In this workflow, your database-connected Hive metastore is inside your VPC. You use Hive Server2 to manage your Hive metastore using the Hive CLI.

The workflow for using external Hive metastores from Athena includes the following steps.

  1. You create a Lambda function that connects Athena to the Hive metastore that is inside your VPC.

  2. You register a unique catalog name for your Hive metastore and a corresponding function name in your account.

  3. When you run an Athena DML or DDL query that uses the catalog name, the Athena query engine calls the Lambda function name that you associated with the catalog name.

  4. Using AWS PrivateLink, the Lambda function communicates with the external Hive metastore in your VPC and receives responses to metadata requests. Athena uses the metadata from your external Hive metastore just like it uses the metadata from the default AWS Glue Data Catalog.

Considerations and limitations

When you use Athena Data Connector for External Hive Metastore, consider the following points:

  • You can use CTAS to create a table on an external Hive metastore.

  • You can use INSERT INTO to insert data into an external Hive metastore.

  • DDL support for external Hive metastore is limited to the following statements.

    • ALTER DATABASE SET DBPROPERTIES

    • ALTER TABLE ADD COLUMNS

    • ALTER TABLE ADD PARTITION

    • ALTER TABLE DROP PARTITION

    • ALTER TABLE RENAME PARTITION

    • ALTER TABLE REPLACE COLUMNS

    • ALTER TABLE SET LOCATION

    • ALTER TABLE SET TBLPROPERTIES

    • CREATE DATABASE

    • CREATE TABLE

    • CREATE TABLE AS

    • DESCRIBE TABLE

    • DROP DATABASE

    • DROP TABLE

    • SHOW COLUMNS

    • SHOW CREATE TABLE

    • SHOW PARTITIONS

    • SHOW SCHEMAS

    • SHOW TABLES

    • SHOW TBLPROPERTIES

  • The maximum number of registered catalogs that you can have is 1,000.

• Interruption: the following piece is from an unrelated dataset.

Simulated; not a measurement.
{"material": "amorphous Sn₇₉Si₂₁ oxide", "family": "amorphous oxide semiconductors", "design": {"base": "Sn", "second": "Si", "second_percent": 21, "third": null, "third_percent": 0, "fourth": null, "fourth_percent": 0}, "nominal_atomic_percent": {"O": 66.67, "Si": 7.0, "Sn": 26.33}, "method": "One cell of this glass, which learned potentials quenched from the melt and DFT then relaxed. One cell's values scatter about the glass's. Springs kept the hot anions from pairing. So fast a quench leaves more disorder than a real glass has, and the composition may really crystallise or unmix. VASP then calculated the cells in r²SCAN+rVV10 at one k-point, without spin. A cell counts as relaxed if no force is over 0.15 eV/Å. A learned potential proposes how the ions follow a strain or a field, and directions in which it slides are pinned. That can leave one cell's modulus a fifth too high. The moduli are Voigt's averages, an upper bound. Neighbours are counted within 1.32 times the cation's usual distance to its three nearest anions, and their means are over the cations. The mean bond length averages each kind of bond's median. The formation energy is from the elements' crystals and molecules, whose runs had their own cutoff and k-meshes, with no correction. The electrons' responses are plain r²SCAN's. The spectrum is of independent electrons on a finer mesh, with the empty bands raised by HSE06's shift. Tauc's line is fitted where α is 30,000 to 200,000 per cm, and no gap is given where it ends well below the cells' lowest transitions. The index is at 633 nm, from ε∞ in a finite field, with that spectrum's dispersion.", "check_against_measurements": {"summary": "Against measurements on dense films and bulk glasses of oxides and oxynitrides, this method's mean error, and its root-mean-square error in a change, were: density 1% low and 5% (45 cases); Young's modulus 18% low and 21% (29 cases); index 1% high and 3% (34 cases); dielectric constant κ 3% low and 37% (76 cases); Tauc gap 13% low and 23% (31 cases, and 1 with no value). Over amorphous materials of all sorts, they were 1% high and 2% for 50 bond lengths, and 1% high and 13% for 53 coordination numbers. No formation energy or thermal conductivity was compared.", "properties": {"density": {"bar": "met", "least_change_taken_as_resolved": "12%"}, "Young's modulus": {"bar": "missed, with an error in a change of 21% (23% among films), against a bar of 11% and 64% for predicting no change", "least_change_taken_as_resolved": "26%"}, "refractive index": {"bar": "missed, with an error in a change of 4.1% among films, against a bar of 3.5% and 19% for predicting no change", "least_change_taken_as_resolved": "7%"}, "dielectric constant κ": {"bar": "missed, with an error in a change of 37% (45% among films), against a bar of 15% and 90% for predicting no change", "least_change_taken_as_resolved": "57%"}, "mean bond length": {"bar": "missed, with an error in a change of 2.7% among films, against a bar of 2% and 22% for predicting no change", "least_change_taken_as_resolved": "4%"}, "mean coordination number": {"bar": "missed, with an error in a change of 13% (15% among films), against a bar of 10% and 69% for predicting no change", "least_change_taken_as_resolved": "17%"}}}, "atoms_in_the_cell": {"O": 66, "Si": 7, "Sn": 26}, "density_g_per_cm3": 5.411, "youngs_modulus_gpa": 100.049, "mean_coordination": 5.242, "mean_bond_length_angstrom": 1.986, "formation_energy_ev_per_atom": -1.921, "static_dielectric_constant": 10.702, "tauc_gap_ev": 2.939, "bulk_modulus_gpa": 84.716, "shear_modulus_gpa": 38.387, "hse06_gap_between_levels_at_gamma_ev": 2.759, "failures": [], "structure_from_the_learned_potential": {"cubic_cell_side_angstrom": 11.011, "positions_angstrom": {"O": [[0.668, 1.037, 1.277], [10.273, 8.818, 4.491], [8.207, 2.8, 9.817], [6.365, 6.16, 7.17], [10.384, 7.698, 10.377], [3.664, 6.472, 8.404], [2.464, 1.359, 9.211], [6.25, 4.438, 5.143], [3.569, 6.096, 1.954], [2.889, 8.027, 5.951], [1.917, 4.118, 7.661], [6.842, 1.937, 4.084], [10.307, 3.352, 6.48], [1.878, 5.03, 3.941], [10.34, 6.297, 4.308], [10.104, 7.594, 7.221], [0.646, 6.134, 1.652], [6.434, 10.794, 0.882], [1.064, 4.124, 10.119], [1.952, 7.447, 3.188], [2.402, 9.27, 8.567], [4.386, 1.917, 5.436], [10.781, 1.735, 8.78], [1.248, 10.073, 10.707], [2.41, 2.015, 3.167], [2.016, 6.538, 10.303], [6.457, 5.691, 2.251], [1.875, 0.158, 6.847], [7.641, 0.687, 7.711], [10.248, 10.279, 8.566], [5.041, 8.645, 7.458], [7.666, 9.152, 8.978], [5.837, 1.636, 9.864], [9.837, 2.961, 0.638], [8.933, 5.188, 0.627], [4.23, 9.77, 10.511], [3.742, 1.067, 0.592], [8.509, 4.481, 3.429], [3.802, 5.279, 5.673], [0.13, 9.708, 2.186], [6.662, 4.489, 10.693], [2.621, 10.085, 2.022], [9.369, 7.75, 1.832], [7.674, 8.926, 6.022], [3.232, 10.335, 4.779], [8.57, 5.48, 6.003], [9.366, 0.43, 10.987], [4.781, 0.056, 7.751], [5.078, 0.721, 3.021], [9.305, 1.093, 2.414], [7.269, 3.663, 7.416], [0.044, 0.614, 4.685], [5.037, 8.96, 2.788], [5.913, 10.675, 5.328], [7.88, 10.293, 3.393], [9.977, 5.188, 9.024], [7.787, 7.343, 3.986], [5.152, 7.661, 4.839], [7.401, 2.87, 1.535], [4.866, 3.694, 2.293], [1.897, 2.876, 5.312], [3.901, 4.051, 10.865], [10.972, 3.256, 3.596], [1.903, 3.992, 1.895], [4.406, 3.679, 8.235], [4.952, 7.12, 10.774]], "Si": [[1.25, 10.49, 1.224], [5.465, 1.06, 4.587], [8.299, 3.649, 0.272], [10.125, 1.443, 0.999], [2.102, 5.702, 2.442], [1.561, 3.438, 3.621], [7.081, 4.926, 6.439]], "Sn": [[3.485, 3.547, 6.409], [10.979, 5.832, 10.662], [1.945, 0.879, 4.935], [4.564, 6.807, 6.626], [4.218, 0.629, 9.605], [3.45, 8.414, 4.002], [7.239, 0.921, 2.216], [9.886, 10.558, 3.612], [8.364, 6.198, 2.337], [3.416, 7.964, 9.819], [9.095, 7.461, 5.575], [4.562, 10.385, 1.454], [5.09, 5.462, 0.798], [8.956, 0.914, 9.114], [11.009, 7.711, 2.899], [9.476, 8.424, 8.854], [6.567, 3.869, 3.314], [3.384, 9.782, 6.873], [0.007, 3.686, 8.291], [6.286, 3.341, 9.062], [9.961, 4.37, 4.872], [2.825, 4.834, 9.327], [1.097, 10.988, 8.863], [3.368, 2.755, 1.428], [6.594, 8.946, 4.254], [6.63, 9.98, 7.47]]}}, "structure_relaxed_by_dft": {"cubic_cell_side_angstrom": 11.002, "positions_angstrom": {"O": [[0.676, 1.05, 1.266], [10.259, 8.814, 4.494], [8.209, 2.808, 9.797], [6.362, 6.137, 7.182], [10.366, 7.68, 10.39], [3.663, 6.457, 8.404], [2.465, 1.371, 9.193], [6.244, 4.441, 5.129], [3.575, 6.123, 1.979], [2.889, 8.0, 5.943], [1.901, 4.115, 7.652], [6.84, 1.931, 4.074], [10.294, 3.345, 6.468], [1.876, 5.037, 3.952], [10.324, 6.293, 4.289], [10.103, 7.609, 7.225], [0.64, 6.144, 1.655], [6.442, 10.759, 0.892], [1.056, 4.105, 10.126], [1.934, 7.452, 3.192], [2.402, 9.254, 8.553], [4.371, 1.904, 5.43], [10.762, 1.726, 8.769], [1.241, 10.078, 10.681], [2.417, 2.022, 3.161], [2.0, 6.536, 10.294], [6.46, 5.688, 2.24], [1.879, 0.155, 6.838], [7.664, 0.68, 7.656], [10.239, 10.262, 8.572], [5.043, 8.627, 7.465], [7.661, 9.183, 8.988], [5.866, 1.611, 9.831], [9.836, 2.979, 0.638], [8.925, 5.195, 0.624], [4.227, 9.762, 10.501], [3.766, 1.08, 0.587], [8.506, 4.46, 3.42], [3.805, 5.262, 5.672], [0.118, 9.71, 2.179], [6.649, 4.488, 10.681], [2.612, 10.084, 2.01], [9.339, 7.762, 1.831], [7.661, 8.904, 6.029], [3.236, 10.305, 4.766], [8.57, 5.475, 6.004], [9.33, 0.45, 10.996], [4.772, 0.057, 7.733], [5.065, 0.718, 3.015], [9.309, 1.105, 2.425], [7.248, 3.631, 7.39], [0.079, 0.599, 4.671], [5.033, 8.946, 2.783], [5.904, 10.658, 5.324], [7.874, 10.292, 3.408], [9.966, 5.191, 9.007], [7.781, 7.328, 3.991], [5.16, 7.631, 4.833], [7.39, 2.866, 1.521], [4.86, 3.689, 2.289], [1.895, 2.874, 5.311], [3.882, 4.059, 10.86], [10.959, 3.255, 3.583], [1.905, 4.012, 1.902], [4.395, 3.654, 8.241], [4.94, 7.123, 10.772]], "Si": [[1.24, 10.487, 1.213], [5.463, 1.054, 4.579], [8.294, 3.651, 0.266], [10.12, 1.461, 1.004], [2.096, 5.716, 2.449], [1.559, 3.444, 3.622], [7.079, 4.913, 6.43]], "Sn": [[3.478, 3.536, 6.413], [10.95, 5.807, 10.668], [1.977, 0.88, 4.925], [4.569, 6.79, 6.626], [4.221, 0.632, 9.591], [3.459, 8.383, 3.997], [7.249, 0.916, 2.206], [9.877, 10.556, 3.622], [8.367, 6.19, 2.35], [3.407, 7.955, 9.807], [9.092, 7.457, 5.582], [4.558, 10.378, 1.454], [5.082, 5.462, 0.803], [8.936, 0.898, 9.106], [10.987, 7.721, 2.891], [9.46, 8.412, 8.869], [6.562, 3.863, 3.304], [3.384, 9.758, 6.86], [10.993, 3.675, 8.286], [6.286, 3.338, 9.051], [9.956, 4.368, 4.861], [2.804, 4.831, 9.321], [1.097, 10.985, 8.837], [3.356, 2.76, 1.423], [6.592, 8.932, 4.253], [6.62, 9.98, 7.455]]}}, "run_times": ["melt and quench on the learned potential PET-MAD-S 1.6 (with VASP's single points, to correct its pressure), 6 runs (99 to 102 atoms): 2,698 to 4,945 s each on 16 vCPUs (AMD EPYC, Intel Xeon).", "r²SCAN+rVV10 relaxation in VASP, 6 runs (99 to 102 atoms): 400 to 1,255 s each on 16 vCPUs (AMD EPYC, Intel Xeon).", "r²SCAN response to a field in VASP, 4 runs (99 to 102 atoms): 1,310 to 2,608 s each on 16 vCPUs (AMD EPYC, Intel Xeon).", "r²SCAN+rVV10 force constants in VASP, 4 runs (99 to 102 atoms): 706 to 1,041 s each on 16 vCPUs (AMD EPYC, Intel Xeon).", "r²SCAN+rVV10 elastic constants in VASP, 6 runs (99 to 102 atoms): 1,052 to 1,882 s each on 16 vCPUs (AMD EPYC, Intel Xeon).", "HSE06 levels in VASP, 4 runs (99 to 102 atoms): 251 to 426 s each on 16 vCPUs (AMD EPYC, Intel Xeon).", "r²SCAN optical spectrum in VASP, 4 runs (99 to 102 atoms): 976 to 2,070 s each on 16 vCPUs (AMD EPYC, Intel Xeon).", "r²SCAN response to a field in VASP (again, by damped steps, as the Born charges had missed their sum rule) (102 atoms): 4,407 s on 16 vCPUs (AMD EPYC)."]}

  • Kerberos authentication for Hive metastore is not supported.

  • To use the JDBC driver with an external Hive metastore or federated queries, include MetadataRetrievalMethod=ProxyAPI in your JDBC connection string. For information about the JDBC driver, see Connect to Amazon Athena with JDBC.

  • The Hive hidden columns $path, $bucket, $file_size, $file_modified_time, $partition, $row_id cannot be used for fine-grained access control filtering.

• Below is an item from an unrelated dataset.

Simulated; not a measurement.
{"series": "The ions of Co(MeCp)(CO)ₙ, in the gas", "what_changes": "the number of CO ligands, n", "about": "These values are gathered from the members' own records, and the series may have further members that aren't given here. A pair of members is compared in the methods that have both. The methods disagree on it if two put it in opposite orders, each by more than any stated margin, and it's otherwise too close to tell if one is within that margin. Signs are counted likewise. A percentage is null where the mean size is within the margin. Agreement between methods doesn't show that they're right.", "quantities": [{"quantity": "the vertical ionisation energy, in eV", "methods_and_checks": ["Single points in PySCF, in a triple-zeta basis with diffuse functions (quadruple zeta for CCSD(T)), on ωB97X-D3(BJ) structures, with a shared spin–orbit shift and, unless the value is vertical, zero-point energy. A member may never have been made. The check that follows covers only the members that are marked as within it. On 24 measured vertical ionisation energies of transition metals' compounds (d⁰ and d¹⁰ halides and oxides, metallocenes and two carbonyls), ωB97M-V is off by a mean of 0.22 eV (2.3%), which passes the limit of 5% that was set beforehand, as do its trends."], "members": [{"member": "Co(MeCp)", "note": "It's within the check.", "ωB97M-V": 6.56, "PBE0-D3(BJ)": 6.45, "r²SCAN-D4": 6.51, "B2GP-PLYP-D3(BJ)": 6.88, "CCSD(T)": 6.64}, {"member": "Co(MeCp)(CO)", "note": "It's within the check. In the reference determinant of B2GP-PLYP-D3(BJ), Co(MeCp)(CO) is a mixture of spins (⟨S²⟩ is 2.17, against 2.00 for a pure triplet), which makes B2GP-PLYP-D3(BJ) less sure.", "ωB97M-V": 7.34, "PBE0-D3(BJ)": 7.3, "r²SCAN-D4": 7.42, "B2GP-PLYP-D3(BJ)": 7.81}, {"member": "Co(MeCp)(CO)2", "note": "It's within the check. The double hybrid lies 0.86 eV outside the other functionals' range for this value. Either side may be wrong, as where one determinant describes a species badly. In B2GP-PLYP-D3(BJ), Co(MeCp)(CO)2⁺ at the neutral's structure slid away from the electronic state that it started in.", "ωB97M-V": 7.24, "PBE0-D3(BJ)": 7.28, "r²SCAN-D4": 7.43, "B2GP-PLYP-D3(BJ)": 8.29}], "agreement": {"margin": 0.05, "all methods": {"on_each_member's_sign": {"agree": 3, "disagree": 0}, "on_each_pair's_order": {"agree": 2, "disagree": 1}}, "PBE0-D3(BJ) against ωB97M-V": {"on_each_member's_sign": {"agree": 3, "disagree": 0}, "on_each_pair's_order": {"agree": 2, "disagree": 0, "too_close_to_tell": 1}, "mean_difference": -0.0367, "mean_absolute_difference_as_percent_of_the_mean_size": 0.9, "mean_absolute_difference_in_changes_between_members_as_percent_of_their_mean_size": 19.2}, "r²SCAN-D4 against ωB97M-V": {"on_each_member's_sign": {"agree": 3, "disagree": 0}, "on_each_pair's_order": {"agree": 2, "disagree": 0, "too_close_to_tell": 1}, "mean_difference": 0.0733, "mean_absolute_difference_as_percent_of_the_mean_size": 1.5, "mean_absolute_difference_in_changes_between_members_as_percent_of_their_mean_size": 30.8}, "B2GP-PLYP-D3(BJ) against ωB97M-V": {"on_each_member's_sign": {"agree": 3, "disagree": 0}, "on_each_pair's_order": {"agree": 2, "disagree": 1}, "mean_difference": 0.613, "mean_absolute_difference_as_percent_of_the_mean_size": 8.7, "mean_absolute_difference_in_changes_between_members_as_percent_of_their_mean_size": 93.6}}}, {"quantity": "the adiabatic ionisation energy, in eV", "methods_and_checks": ["Single points in PySCF, in a triple-zeta basis with diffuse functions (quadruple zeta for CCSD(T)), on ωB97X-D3(BJ) structures, with a shared spin–orbit shift and, unless the value is vertical, zero-point energy. A member may never have been made. The check that follows covers only the members that are marked as within it. On 23 measured adiabatic ionisation energies of transition metals' compounds (small oxides, carbonyls, Cp compounds and three monofluorides), ωB97M-V is off by a mean of 0.22 eV (2.9%), which passes the limit of 5% that was set beforehand, as do its trends."], "members": [{"member": "Co(MeCp)", "note": "It's within the check.", "ωB97M-V": 6.55, "PBE0-D3(BJ)": 6.43, "r²SCAN-D4": 6.5, "B2GP-PLYP-D3(BJ)": 6.88, "CCSD(T)": 6.64}, {"member": "Co(MeCp)(CO)", "note": "It's within the check. The methods disagree on the spin of Co(MeCp)(CO)⁺: the doublet is lower in r²SCAN-D4 and B2GP-PLYP-D3(BJ), by up to 0.31 eV. The relaxed Co(MeCp)(CO)⁺ is taken as the quartet in every method. In the reference determinant of B2GP-PLYP-D3(BJ), Co(MeCp)(CO) is a mixture of spins (⟨S²⟩ is 2.17, against 2.00 for a pure triplet), which makes B2GP-PLYP-D3(BJ) less sure.", "ωB97M-V": 7.06, "PBE0-D3(BJ)": 7.11, "r²SCAN-D4": 7.37, "B2GP-PLYP-D3(BJ)": 7.6}, {"member": "Co(MeCp)(CO)2", "note": "It's within the check. The double hybrid lies 0.83 eV outside the other functionals' range for this value. Either side may be wrong, as where one determinant describes a species badly. In the reference determinant of B2GP-PLYP-D3(BJ), Co(MeCp)(CO)2⁺ is a mixture of spins (⟨S²⟩ is 0.93, against 0.75 for a pure doublet), which makes B2GP-PLYP-D3(BJ) less sure.", "ωB97M-V": 6.72, "PBE0-D3(BJ)": 6.87, "r²SCAN-D4": 7.17, "B2GP-PLYP-D3(BJ)": 8.0}], "agreement": {"margin": 0.05, "all methods": {"on_each_member's_sign": {"agree": 3, "disagree": 0}, "on_each_pair's_order": {"agree": 2, "disagree": 1}}, "PBE0-D3(BJ) against ωB97M-V": {"on_each_member's_sign": {"agree": 3, "disagree": 0}, "on_each_pair's_order": {"agree": 3, "disagree": 0}, "mean_difference": 0.0267, "mean_absolute_difference_as_percent_of_the_mean_size": 1.6, "mean_absolute_difference_in_changes_between_members_as_percent_of_their_mean_size": 52.9}, "r²SCAN-D4 against ωB97M-V": {"on_each_member's_sign": {"agree": 3, "disagree": 0}, "on_each_pair's_order": {"agree": 3, "disagree": 0}, "mean_difference": 0.237, "mean_absolute_difference_as_percent_of_the_mean_size": 4.0, "mean_absolute_difference_in_changes_between_members_as_percent_of_their_mean_size": 98.0}, "B2GP-PLYP-D3(BJ) against ωB97M-V": {"on_each_member's_sign": {"agree": 3, "disagree": 0}, "on_each_pair's_order": {"agree": 2, "disagree": 1}, "mean_difference": 0.717, "mean_absolute_difference_as_percent_of_the_mean_size": 10.6, "mean_absolute_difference_in_changes_between_members_as_percent_of_their_mean_size": 186.3}}}, {"quantity": "the adiabatic electron affinity, in eV", "methods_and_checks": ["Single points in PySCF, in a triple-zeta basis with diffuse functions (quadruple zeta for CCSD(T)), on ωB97X-D3(BJ) structures, with a shared spin–orbit shift and, unless the value is vertical, zero-point energy. A member may never have been made. On 35 measured adiabatic electron affinities of transition metals' compounds (mostly oxides and carbonyls, with only two halides), ωB97M-V is off by a mean of 0.21 eV (9.9%), which passes the limit of 12% that was set beforehand, as do its trends. That is provisional, since 1 more, among the largest, hadn't ended."], "members": [{"member": "Co(MeCp)", "ωB97M-V": 0.64, "PBE0-D3(BJ)": 0.79, "r²SCAN-D4": 0.98, "B2GP-PLYP-D3(BJ)": 0.77, "CCSD(T)": 0.82}, {"member": "Co(MeCp)(CO)", "note": "In the reference determinant of B2GP-PLYP-D3(BJ), Co(MeCp)(CO) is a mixture of spins (⟨S²⟩ is 2.17, against 2.00 for a pure triplet), which makes B2GP-PLYP-D3(BJ) less sure. In ωB97M-V, Co(MeCp)(CO)⁻ is a mixture of spins (⟨S²⟩ is 0.94, against 0.75 for a pure doublet), and no energy is corrected for that.", "ωB97M-V": 0.8, "PBE0-D3(BJ)": 0.77, "r²SCAN-D4": 1.02, "B2GP-PLYP-D3(BJ)": 0.36}, {"member": "Co(MeCp)(CO)2", "note": "The double hybrid lies 1.93 eV outside the other functionals' range for this value. Either side may be wrong, as where one determinant describes a species badly. In ωB97M-V, Co(MeCp)(CO)2⁻ is a mixture of spins (⟨S²⟩ is 1.04, against 0.75 for a pure doublet), and no energy is corrected for that.", "ωB97M-V": 0.5, "PBE0-D3(BJ)": 0.59, "r²SCAN-D4": 0.6, "B2GP-PLYP-D3(BJ)": -1.43}], "agreement": {"margin": 0.05, "all methods": {"on_each_member's_sign": {"agree": 2, "disagree": 1}, "on_each_pair's_order": {"agree": 2, "disagree": 1}}, "PBE0-D3(BJ) against ωB97M-V": {"on_each_member's_sign": {"agree": 3, "disagree": 0}, "on_each_pair's_order": {"agree": 2, "disagree": 0, "too_close_to_tell": 1}, "mean_difference": 0.07, "mean_absolute_difference_as_percent_of_the_mean_size": 13.9, "mean_absolute_difference_in_changes_between_members_as_percent_of_their_mean_size": 60.0}, "r²SCAN-D4 against ωB97M-V": {"on_each_member's_sign": {"agree": 3, "disagree": 0}, "on_each_pair's_order": {"agree": 2, "disagree": 0, "too_close_to_tell": 1}, "mean_difference": 0.22, "mean_absolute_difference_as_percent_of_the_mean_size": 34.0, "mean_absolute_difference_in_changes_between_members_as_percent_of_their_mean_size": 80.0}, "B2GP-PLYP-D3(BJ) against ωB97M-V": {"on_each_member's_sign": {"agree": 2, "disagree": 1}, "on_each_pair's_order": {"agree": 2, "disagree": 1}, "mean_difference": -0.747, "mean_absolute_difference_as_percent_of_the_mean_size": 128.9, "mean_absolute_difference_in_changes_between_members_as_percent_of_their_mean_size": 686.7}}}, {"quantity": "the peak of the total cross section for ionisation by electrons, in Å²", "methods_and_checks": ["The binary-encounter-Bethe (BEB) model, on Hartree–Fock orbitals from PySCF, with core potentials beyond Ne. On 1 measured peak cross section of a transition metal's compound, BEB is off by 0.30 Å² (2.0%), but that is too few to judge."], "members": [{"member": "Co(MeCp)", "BEB": 17.1}, {"member": "Co(MeCp)(CO)", "note": "In the reference determinant of B2GP-PLYP-D3(BJ), Co(MeCp)(CO) is a mixture of spins (⟨S²⟩ is 2.17, against 2.00 for a pure triplet), which makes B2GP-PLYP-D3(BJ) less sure.", "BEB": 17.8}, {"member": "Co(MeCp)(CO)2", "BEB": 20.4}]}, {"quantity": "the mean static electronic polarisability, in Å³", "methods_and_checks": ["ωB97M-V without its VV10 term, in PySCF, with all electrons in x2c-TZVPPall and diffuse functions. The polarisability is the electronic part alone, from the dipole in small static fields. The check that follows covers only the members that are marked as within it. On 16 measured polarisabilities (of hydrides, halides, three metallocenes and OsO4), ωB97M-V is off by a mean of 0.31 Å³ (3.6%), which passes the limit of 6% that was set beforehand, as do its trends."], "members": [{"member": "Co(MeCp)", "ωB97M-V": 13.5}, {"member": "Co(MeCp)(CO)", "note": "In the reference determinant of B2GP-PLYP-D3(BJ), Co(MeCp)(CO) is a mixture of spins (⟨S²⟩ is 2.17, against 2.00 for a pure triplet), which makes B2GP-PLYP-D3(BJ) less sure.", "ωB97M-V": 16.2}, {"member": "Co(MeCp)(CO)2", "ωB97M-V": 17.9}]}]}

  • Hive hidden system tables like example_table$partitions or example_table$properties are not supported by fine-grained access control.

Permissions

Prebuilt and custom data connectors might require access to the following resources to function correctly. Check the information for the connector that you use to make sure that you have configured your VPC correctly. For information about required IAM permissions to run queries and create a data source connector in Athena, see Allow access to an Athena Data Connector for External Hive Metastore and Allow Lambda function access to external Hive metastores.

  • Amazon S3 – In addition to writing query results to the Athena query results location in Amazon S3, data connectors also write to a spill bucket in Amazon S3. Connectivity and permissions to this Amazon S3 location are required. For more information, see Spill location in Amazon S3 later in this topic.

  • Athena – Access is required to check query status and prevent overscan.

  • AWS Glue – Access is required if your connector uses AWS Glue for supplemental or primary metadata.

  • AWS Key Management Service

  • Policies – Hive metastore, Athena Query Federation, and UDFs require policies in addition to the AWS managed policy: AmazonAthenaFullAccess. For more information, see Identity and access management in Athena.

Spill location in Amazon S3

Because of the limit on Lambda function response sizes, responses larger than the threshold spill into an Amazon S3 location that you specify when you create your Lambda function. Athena reads these responses from Amazon S3 directly.

Note

Athena does not remove the response files on Amazon S3. We recommend that you set up a retention policy to delete response files automatically.